New Dracula Movie Coming from Blumhouse
Blumhouse has tapped Karyn Kusama to create a new Dracula movie for Universal.
“To die, to truly be dead,” Bela Lugosi said in Hollywood’s classic adaptation of Bram Stoker’s novel Dracula, “that must be glorious.” But beloved monsters never die, no matter how many stakes you drive through their hearts. They are rebooted. Following the box office and critical success of The Invisible Man, Jason Blum’s Blumhouse production banner is looking to resurrect Dracula, according to The Hollywood Reporter. While Universal hasn’t officially signed on, they do have a first-look deal with Blumhouse and a cloakroom of capes for the Transylvanian Count.
The new Dracula movie will be helmed by Karyn Kusama (Jennifer’s Body, Destroyer, and modern horror classic The Invitation ). Matt Manfredi and Phil Hay, who teamed with Kusama on those latter two films, will write the screenplay. Kusama also recently directed an episode of HBO’s adaptation of Stephen King’s The Outsider.

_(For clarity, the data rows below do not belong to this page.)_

When the gas-phase dissociative electron attachment e⁻ + SiH2(NHtBu) → SiH(NHtBu)⁻ + H is calculated with PBE0-D3(BJ)//ωB97X-D3(BJ) (remark: not checked against measurements), the thermochemical threshold Eth(0 K) is 2.10 eV.

We ran DFT (r2SCAN) on an O atom (bonded to 1 In and 3 Zn; 2.90 Å from the defect) at an O vacancy holding one H (charge -1; as H on metal; the missing O was bonded to 2 In and 2 Zn; nearest metals Zn at 1.9 Å, In at 1.9 Å, Zn at 2.3 Å, In at 2.6 Å and Zn at 3.7 Å) in amorphous In-Ga-Zn oxide (In:Ga:Zn = 2:1:3) (remark: not checked against measurements; a learned potential made the glass; it may ionize in a larger cell; metals trap two of the electrons, and in HSE06 such forms are almost never as stable as charge +1; without the cell's charged background, about 0.2 eV higher per unit of positive charge; with the core hole its sign may differ) and found that its initial-state O 1s core-level binding energy shift relative to the O average in the defect-free film is -0.38 eV and its initial-state oxygen 1s core-electron binding energy minus that of the same atom without the defect is -0.12 eV.

When an O atom (bonded to 3 Ga at 1.85 to 2.07 Å) in a-InGaZnO (In:Ga:Zn = 2:2:1) (pristine structure from quench run 3) is calculated with r²SCAN with semicore states (remark: such values missed their lab check; a learned potential made the glass), the ¹⁷O QCC (C_Q) is 5.36 MHz.

We ran RPBE//rev-vdW-DF2 on CH3C-covered Mo/Si-terminated tetragonal MoSi2(110) (supercell area of 1.25 nm²) (remark: not checked against measurements; the surface itself rearranges; at best metastable in rev-vdW-DF2; a forced packing, past saturation) and found that its mean formation energy per adsorbate at 11.2 per nm², against CH4(g) and H2(g) is 3.69 eV.

We ran transition-state theory with Eckart tunneling on ωB97M-V//ωB97X-D3(BJ) on the gas-phase protolysis Ru(C2H5)Cp(CO)2 + CH3OH → Ru(CH3O)Cp(CO)2 + C2H6 (remark: this method missed its lab check on rates) and found that its log10 of the per-collision reaction probability at 100 °C in the high-pressure limit is -34.8, its log10 of the per-collision reaction probability at 200 °C in the high-pressure limit is -28.7, its log10 of the per-collision reaction probability at 300 °C in the high-pressure limit is -24.6 and its log10 of the per-collision reaction probability at 400 °C in the high-pressure limit is -21.8.

We ran LAK on r²SCAN geometries on an O atom (neighbours Ga at 1.81 Å (which has 3 O), Zn at 1.94 Å (4 O), Zn at 1.96 Å (4 O); 3.23 Å from the defect) at an O vacancy (charge +1; the missing O was bonded to 1 In, 1 Ga and 2 Zn; nearest metals Ga at 1.9 Å, Zn at 1.9 Å, In at 2.1 Å, Zn at 2.4 Å and In at 3.3 Å) in amorphous In-Ga-Zn oxide (In:Ga:Zn = 1:1:2) (remark: not checked against measurements; a learned potential made the glass; it may ionize in a larger cell; this form is never the stable one in HSE06) and found that its ¹⁷O Fermi contact term is -27.8 MHz, its smallest-magnitude ¹⁷O A-tensor principal component is -15.2 MHz, its intermediate-magnitude ¹⁷O A-tensor principal component is -15.7 MHz and its principal ¹⁷O hyperfine coupling constant of largest magnitude is -52.5 MHz.

We ran ωB97M-V//ωB97X-D3(BJ) on the gas-phase dissociation CoCp(C2H4)2 → Co(C2H4)2 + Cp (remark: not checked against measurements; the double hybrid and the other functionals disagree; spin-contaminated) and found that its bond cleavage energy at 0 K is 2.73 eV.

When the reaction CCH2CH2CO* + O* → CCHCH2CO* + OH* on Ru(0001) is calculated with harmonic transition-state theory on RPBE//rev-vdW-DF2, the lg(kf/s⁻¹) at 200 °C, site-normalised, unit coverages is -4.4, the lg(kf/s⁻¹) at 300 °C, site-normalised, unit coverages is -1.4, the lg(kf/s⁻¹) at 400 °C, site-normalised, unit coverages is 0.7 and the log10 of the backward rate constant in site⁻¹ s⁻¹ at 300 °C and unit coverages is 5.4.

When an O dangling bond (backed by one Al) near the interface of amorphous Al2O3 on monolayer MoS2 (0.3 Å into the amorphous Al2O3 from interface 2) is calculated with HISS (remark: one site in one model; a nearby site is lower; a lower state of another sort isn't counted; includes a wider rearrangement of the stack; the carrier is trapped on other atoms nearby; not converged with the cell's size; the same calculation in HSE06 missed its lab check), the U_eff = E(q+1) + E(q−1) − 2E(q) at q = 0 is -0.31 eV.

When an O atom (in Cl2MoO2; bonded to Mo) of reacted MoO2Cl2 (turned into Cl3MoO2 (with Cl from the slab, on Si)) on dimerized Si(100) (2×1) with a monolayer of Cl, one on each dimer atom (areal coverage of 0.85 per square nanometer) is calculated with HSE06 ΔSCF on r²SCAN+rVV10 geometries (remark: not checked against measurements; other products may be lower; less sure, as electrons probably drifted into a level that the hole pulls down), the O 1s binding energy shift relative to O bonded to Mo in gas-phase MoO2Cl2 is -1.41 eV.

When the antiphase boundary on (110) in SiC [F-43m] (after sliding sideways from the ideal structure, with 2×10²⁰ free holes per cm³) is calculated with LDA on r²SCAN geometries (remark: not checked against measurements), the planar fault energy is 1999 mJ/m².

When the Σ9 (114)[1-10] symmetric tilt grain boundary in rock-salt TiN is calculated with LAK + Landauer transport (remark: the same calculation in r2SCAN missed its lab check on pure metals' clean boundaries), the specific resistance (resistance × area) is 2.19 fΩ m², the mean probability of electron backscattering at the interface is 72.5 % and the area-normalized Landauer conductance is 0.3314 ×10¹⁵ S/m².

When the reaction Hf(OtBu)4 → C16H35HfO4* + H* (by C-H scission; Hf(OtBu)4 = tetrakis(tert-butoxo)hafnium) at a full inhibitor layer of bis(dimethylamino)dimethylsilane (bound by SiMe2(NMe2)2 → SiC4H12N* + C2H6N*; 1.3 per nm²), less one molecule per cell, on clean W(110) (surface cell area 1.48 nm²) is calculated with optB88-vdW//r²SCAN+rVV10 (remark: not checked against measurements; crowded by its periodic images), the activation barrier relative to the adsorbed state is 0.88 eV.

When AlCl3 adsorbed on Mo(110)-(2×1)-O with 0.5 ML O in threefold hollows (undissociated, 0.89 molecules/nm²) is calculated with rev-vdW-DF2 (remark: at best metastable, as a reacted form is lower in r2SCAN+rVV10), the shortest bond from adsorbate Al to surface O is 1.80 Å.

We ran r²SCAN+rVV10 on wurtzite Zn0.67Mg0.33O alloyed with Ca at 8.33% of the cation sites (stress-free, Zn28Mg16Ca4O48 SQS supercell, one configuration, monodomain) (remark: not checked against measurements) and found that its stress-form piezoelectric constant (e33) is 1.63 C/m², its stress-form piezoelectric constant (e31) is -0.64 C/m², its stress-form piezoelectric constant (e15) is -0.47 C/m² and its effective piezoelectric stress coefficient e31,f of a clamped film is -1.71 C/m².

We ran hybrid DFT (HSE06) on LaPdIn2 [Cmcm] (crystal structure from r2SCAN, cell edges a, c, b in order of increasing length) and found that its specific Sharvin conductance, (001) plane is 0.404 ×10¹⁵ S/m², its specific Sharvin conductance, (100) plane is 0.390 ×10¹⁵ S/m², its specific Sharvin conductance, (010) plane is 0.415 ×10¹⁵ S/m², its specific Sharvin conductance, (110) plane is 0.410 ×10¹⁵ S/m², its specific Sharvin conductance, (101) plane is 0.408 ×10¹⁵ S/m² and its specific Sharvin conductance, (011) plane is 0.430 ×10¹⁵ S/m².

Universal has learned some lessons since unwrapping The Mummy, starring Tom Cruise, in 2017. That film was one of many recent attempts to create a cohesive modern Universal Monsters cinematic universe and was a very expensive critical and commercial failure. Leigh Whannell made a contemporary version of H.G. Wells’ 1897 science fiction novel The Invisible Man for $7 million and it looks like it will earn $100 million on top of the general goodwill it has earned with audiences and critics. All that’s known about Kusama’s new Dracula at the moment is that it will take place in modern times and be shot on a modest budget. The project is almost certainly unrelated to the Renfield movie Universal announced at the end of last year.
Bram Stoker’s 1897 novel first came to the screen as Nosferatu (1922) directed by F. W. Murnau and starring Max Schreck as Count Orlok, because Stoker’s widow Florence never gave permission to use the name. Lugosi played the iconic vampire on stage before starring in Universal’s Dracula in 1931. In 2014, Universal cast Luke Evans as the vampire in Dracula Untold, and turned it into an action film as it explored the origin story of Vlad the Impaler.
The first wave of Universal’s horror franchise – which included Frankenstein (1931), The Mummy (1932), The Invisible Man (1933), Bride of Frankenstein, (1935), Werewolf of London (1935) – ended with 1936’s Dracula’s Daughter. It returned with 1939’s Son of Frankenstein, which teamed Lugosi with Boris Karloff, and 1941’s The Wolf Man, which ultimately paved the way for 1943’s Frankenstein Meets the Wolf Man, which ushered in the cinematic crossover genre.
Stoker’s original novel is in the public domain and has been remade by countless other studios. Hammer Horror’s casting of Christopher Lee as Dracula and Peter Cushing as Van Helsing are almost as definitive as Lugosi and Edward van Sloan. Frank Langella reprised his 1977 Broadway take on the charming bloodsucker for John Badham’s 1979 film Dracula. Francis Ford Coppola cast Gary Oldman as the count in his 1992 adaptation Bram Stoker’s Dracula. The Count has also been fodder for comedies like Love at First Bite (1979) and Mel Brooks’ Dracula: Dead and Loving It. Doctor Who and Sherlock creators Mark Gatiss and Stephen Moffat recently cast Claes Bang as Count Dracula in the three-part miniseries from BBC One and Netflix, and there’s a Brides of Dracula series in development for ABC.
There is no word yet on casting, production or a Dracula release date.